[Activity]
Use the text about e-readers and the iPad to answer these short questions.
(a) Which device did the writer have on order before buying an iPad?
(b) Which app does the writer use to plan and track long helicopter flights?
(c) Up to how many devices can Amazon synchronize books between?

[Document text]
§

I don’t have a Kindle. I never wanted one. I had a NOOK on order when they were first announced, but since B&N took so damn long to deliver and the iPad was announced while I waited, I canceled my NOOK order and bought an iPad. I’ve upgraded it for various reasons ever since.
I love my iPad. I use it for all kinds of things, from monitoring the weather (Weatherbug, Intellicast apps) to planning and tracking long flights in my helicopter (Foreflight app). I also use it as an ebook reader with the iBooks, Kindle, and NOOK apps.
Ironically, it’s the Kindle app that I prefer. Amazon has a good selection of books and can synchronize them between up to 5 devices. There are Kindle readers for iPad, iPhone, and Mac OS — as well as other devices. So I can buy a Kindle ebook and read it on any device at any time — and keep my pages synchronized. No, it doesn’t support the kind of Interactive features available in books created in iBooks Author, but since Apple takes so damn long to approve those books, there aren’t many to choose from. And if there was an Interactive book I wanted, I could look at it in iBooks. If I had just a Kindle device, I couldn’t do that.

§

[Source material]
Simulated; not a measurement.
{"formula": "Sr3AgSn3", "space_group": "C2/m", "property": "orbital make-up of the electronic states", "method": {"name": "r²SCAN, with Löwdin's projections of the states", "program": "our DFT code", "known_error": "In our tests on 61 crystals, our DFT code and VASP agreed within 0.05 eV on a centre and 1 point on a share nine times in ten, but another choice of orbitals often changes a share by 10 to 60% of itself, and typically moves a centre by 0.1 eV, or by 0.3 for an early metal's d and 0.7 for a metal's p."}, "notes": ["Our DFT code projects the states on free atoms' orbitals, made orthogonal by Löwdin's method, and our own script averages over energy, so counts and shares are approximate.", "A shell's centre is the mean energy of the middle 80% of its filled states, over all its element's atoms, and its marks are the means around their 10% and 90% points. Its count includes its share of the bonds, so a formally empty shell has one too.", "Energies are from the Fermi level, and states are counted down to −12 eV, or −17 for Sn 5s and Sn 5p. A shell may have gaps between its marks, so its centre is a mean and needn't be a level. Weight in a distant band can pull a mark far out, and the centre too.", "Densities of states are of both spins, and are converged to about 5%, except beside narrow peaks and in dips. Those at the Fermi level are averaged over about 0.1 eV, so beside a steep edge they take in its tail.", "The rest of the states lies in shells that aren't named, such as most elements' outer s, or in no orbital, as between the atoms. Most metals' empty p shells aren't projected on, so their neighbours' counts and shares take in part of that weight.", "The empty d shell of Sr is projected on for the shares, and not for the counts.", "The d shell of Sr is wide enough to take in part of the neighbours' states, so its weight at the Fermi level can be too high.", "These states are calculated without spin–orbit coupling, which would split Sn 5p."], "values": {"filled_shells": {"Ag 4d": {"electrons_per_atom": 9.8, "centre_eV": -4.77, "lower_mark_eV": -5.1, "upper_mark_eV": -4.3}, "Sn 5s": {"electrons_per_atom": 1.6, "centre_eV": -7.14, "lower_mark_eV": -8.7, "upper_mark_eV": -3.7}, "Sn 5p": {"electrons_per_atom": 3.6, "centre_eV": -1.75, "lower_mark_eV": -4.5, "upper_mark_eV": -0.5}}, "states_at_the_fermi_level_per_eV_per_atom": 0.26, "mean_states_per_eV_per_atom_in_ranges_from_the_fermi_level": {"−1.5 to 0 eV": 0.62, "−0.3 to 0 eV": 0.35, "0 to 0.3 eV": 0.21, "0 to 1.5 eV": 0.42}, "shares_at_the_fermi_level_percent": {"Sn 5p": 54, "Sr 4d": 36, "Ag 4d": 3, "Sn 5s": 2, "the rest": 6}, "states_at_the_fermi_level_per_eV_per_atom_of_its_element": {"Sr 4d": 0.22, "Ag 4d": 0.053, "Sn 5s": 0.01, "Sn 5p": 0.33}}, "structure": {"cell": {"a": 11.876, "b": 4.959, "c": 16.079, "beta": 110.45}, "sites": [["Sr", "4i", 0.047, 0, 0.3865], ["Sr", "4i", 0.0977, 0, 0.9201], ["Sr", "4i", 0.2453, 0, 0.2305], ["Ag", "4i", 0.249, 0, 0.6073], ["Sn", "4i", 0.3697, 0, 0.4564], ["Sn", "4i", 0.3877, 0, 0.9239], ["Sn", "4i", 0.4611, 0, 0.7663]], "relaxed_in": "r²SCAN", "starting_structure": "a calculated one from the Alexandria database"}, "ground_state": {"method": "r²SCAN", "program": "our DFT code", "energy_above_hull_meV_per_atom": 3, "magnetic_order": "none"}, "notes_on_the_results": {"notes": ["Within 1.5 eV of the Fermi level the density of states, per eV and atom and averaged over about 0.1 eV, is highest (0.86) at −0.85 eV. It stays above half of that from −1.83 to −0.48 eV, which reaches beyond those 1.5 eV. Within 1.5 eV of the Fermi level it is lowest (0.18) at +0.40 eV."]}, "run_times": {"this_property": ["Our DFT code, r²SCAN single point with density of states, 2 runs (14 atoms, 8×8×8 k-mesh, 15×15×15 k-mesh for the density of states): 4.7 to 4.9 min each on 16 vCPUs (AMD EPYC).", "Of these, the runs added for the analysis of the shells (methods run: r²SCAN) used 79 vCPU-minutes.", "Of these, the runs added for the analysis of the Fermi level (methods run: r²SCAN) used 75 vCPU-minutes.", "A calculation may also rest on runs that weren't added for it."]}}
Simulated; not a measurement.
{"fragment": "CH3C(CH)CH2", "formula": "C4H6", "face": "Al₃Sc(111)", "about": "Part of a network of reactions for the thermal atomic layer deposition of Al3Sc on itself. The slab was cut from the crystal at rev-vdW-DF2's lattice (a = 4.094 Å), and is 7.3 Å thick, with its lowest 50% of atoms held and Al and Sc outermost. In rev-vdW-DF2 it had the lowest surface energy of 9 endings of 5 low-index faces that aren't polar, each in its smallest cell, at chemical potentials midway between those of the film's equilibria with its two neighbouring solids. In rev-vdW-DF2's tests of this slab with Cl, CO and an adatom, a finer k-mesh than the energies' moved an energy of adsorption by up to 0.03 eV (2.3%), a wider cell (where the site was the same) by 0.04 eV (2.8%), and more held layers by 0.11 eV (7.6%), where the percentages are of those energies' mean size.", "method": "Plane-wave PAW DFT. rev-vdW-DF2 made the structures and vibrations, from starts that learned potentials proposed, and r²SCAN+rVV10, optB88-vdW and RPBE are single points on those structures. optB88-vdW is close kin to rev-vdW-DF2, so their agreement shows little, and RPBE has no dispersion, so it binds large fragments too weakly. A star marks what is adsorbed. Each fragment is alone in its cell on a clean face, where a film that grows is crowded and rough. Energies are electronic, with no zero-point energy unless they say so. The slab is Al48Sc16, with its lowest 32 atoms held, in a cell of 1.16 nm² by 25 Å, with a dipole correction. Its k-mesh is 2×2 shifted for structures and 3×3 shifted for energies, which are extrapolated from a Gaussian smearing of 0.2 eV. Each energy had a search for lower electronic states. rev-vdW-DF2's also tested for a magnet, and the other methods have spin only where it found one. Free molecules and solids were relaxed in rev-vdW-DF2 too, in cells and meshes of their own, and each method has one cutoff for them and the slab. Atoms count as bonded within 1.22 times the sum of their covalent radii plus 0.1 Å, and hollows of different stacking aren't told apart.", "search": "The learned potential PET-MAD relaxed 112 starts, which were made by docking it at random sites. It then tried 64 changes to the lowest. Another learned potential relaxed 144 more starts. DFT relaxed 5 of the proposed structures.", "known_errors": ["Against 9 binding energies of H, O and small molecules on Ru, Rh and Ir, derived from measurements, the mean absolute error was 0.33 eV (29% of the mean size) in rev-vdW-DF2, 0.49 (43%) in r²SCAN+rVV10, 0.33 (29%) in optB88-vdW and 0.29 (25%) in RPBE. In rev-vdW-DF2, all of them were too strong. RPBE's error is mostly that of NH₃ and two alkanes, which it binds too weakly or not at all. In rev-vdW-DF2, 7 differences between them of over 0.2 eV (0.61 on average) were 25% off, and 100% had the right sign. So rev-vdW-DF2 missed our pass mark (0.2 eV and 25%, with differences under 50% off and 85% right in sign). Trends between faces are barely tested. No measured case had a halogen, a precursor or a large ligand, or was on Mo or a compound.", "A random 75 early fragments were searched again, about three times as hard and from another seed. In rev-vdW-DF2 that found a state over 0.1 eV lower (3% of a mean formation energy) in 6 of them, by at most 0.8 eV. The larger ones among them had had about 50 to 65 starts on PET-MAD, where later ones have 112."], "first_starts_that_became_something_else_on_PET-MAD": {"cyclo[C(CH3)CH2CH]*": 2}, "formation_energy_eV": {"reaction": "4 CH4(g) → CH3C(CH)CH2* + 5 H2(g)", "rev-vdW-DF2": 3.08, "r²SCAN+rVV10": 3.47, "optB88-vdW": 3.04, "RPBE": 4.39, "range": "1.35 eV, 39% of their mean size (0.43 eV without RPBE)", "signs": "agree"}, "in_rev-vdW-DF2": {"bonded": "C to 1 Al and 1 Sc (×2); C to 1 Sc", "bonds_to_the_slab_Å": {"C1–Al(s)": [2.04], "C1–Sc(s)": [2.41], "C3–Sc(s)": [2.42], "C4–Al(s)": [2.22], "C4–Sc(s)": [2.52]}, "own_bonds_Å": {"C1–C3": 1.39, "C3–C4": 1.47, "C3–C7": 1.5}, "bader_charge_e": -1.59, "bader_charges_e": {"C1": -0.94, "C3": -0.1, "C4": -0.63, "C7": 0.02}, "work_function_eV": {"clean": 4.43, "with_it": 3.98}, "d_band_centre_of_the_bonded_atoms_when_clean_eV": 1.95, "largest_move_of_a_slab_atom_Å": 0.18, "wavenumbers_cm-1": "93 113 140 156 223 262 317 432 501 540 609 771 845 901 982 1011 1050 1090 1252 1345 1365 1394 1418 1443 2825 2917 2922 2962 2988 3019", "poses_and_their_eV_above_it_on_the_structures_mesh": [["C to 1 Al and 1 Sc (×2); C to 1 Sc", 0.0], ["C to 2 Al and 1 Sc; C to 1 Sc (×2)", 0.06], ["C to 2 Al and 1 Sc; C to 1 Sc; C to 1 Al and 1 Sc", 0.13], ["C to 2 Al and 1 Sc; H to 1 Sc (×2); C to 1 Al and 1 Sc", 0.17], ["C to 2 Al and 1 Sc; H to 1 Sc; C to 1 Al; C to 1 Al and 1 Sc", 0.23]], "structure_Å": "C1 0.00 0.00 1.52; H2 0.69 -0.70 2.02; C3 -0.26 1.17 2.22; C4 -1.41 2.00 1.81; H5 -1.46 2.98 2.30; H6 -2.34 1.46 2.07; C7 0.57 1.64 3.39; H8 -0.02 1.58 4.32; H9 0.86 2.69 3.26; H10 1.48 1.04 3.50; Sc(s) 0.27 1.80 -0.06; Al(s) -1.14 -0.80 0.03; Al(s) -2.60 1.86 -0.06"}, "run_times": ["a search for a fragment's poses with the learned potential PET-MAD (74 atoms): 579 s on 16 vCPUs (Intel Xeon).", "relaxations with a learned potential, and not DFT (74 atoms): 15 s on one shared H100.", "rev-vdW-DF2 relaxation of a slab, 6 runs (64 to 74 atoms): 17 to 170 s each on 16 vCPUs (AMD EPYC, Intel Xeon).", "rev-vdW-DF2 single point on a slab, with a search for lower electronic states, 4 runs (64 to 74 atoms): 14 to 142 s each on 16 vCPUs (AMD EPYC).", "r²SCAN+rVV10 single point on a slab, with a search for lower electronic states, 2 runs (64 to 74 atoms): 59 to 131 s each on 16 vCPUs (AMD EPYC, Intel Xeon).", "optB88-vdW single point on a slab, with a search for lower electronic states, 2 runs (64 to 74 atoms): 23 to 26 s each on 16 vCPUs (AMD EPYC).", "RPBE single point on a slab, with a search for lower electronic states, 2 runs (64 to 74 atoms): 12 to 63 s each on 16 vCPUs (AMD EPYC, Intel Xeon).", "rev-vdW-DF2 force constants of an adsorbate by finite differences in the DFT code, 2 runs (74 atoms): 200 to 461 s each on 16 vCPUs (AMD EPYC)."]}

§

[Output for this task]
(a) A NOOK
(b) Foreflight
(c) 5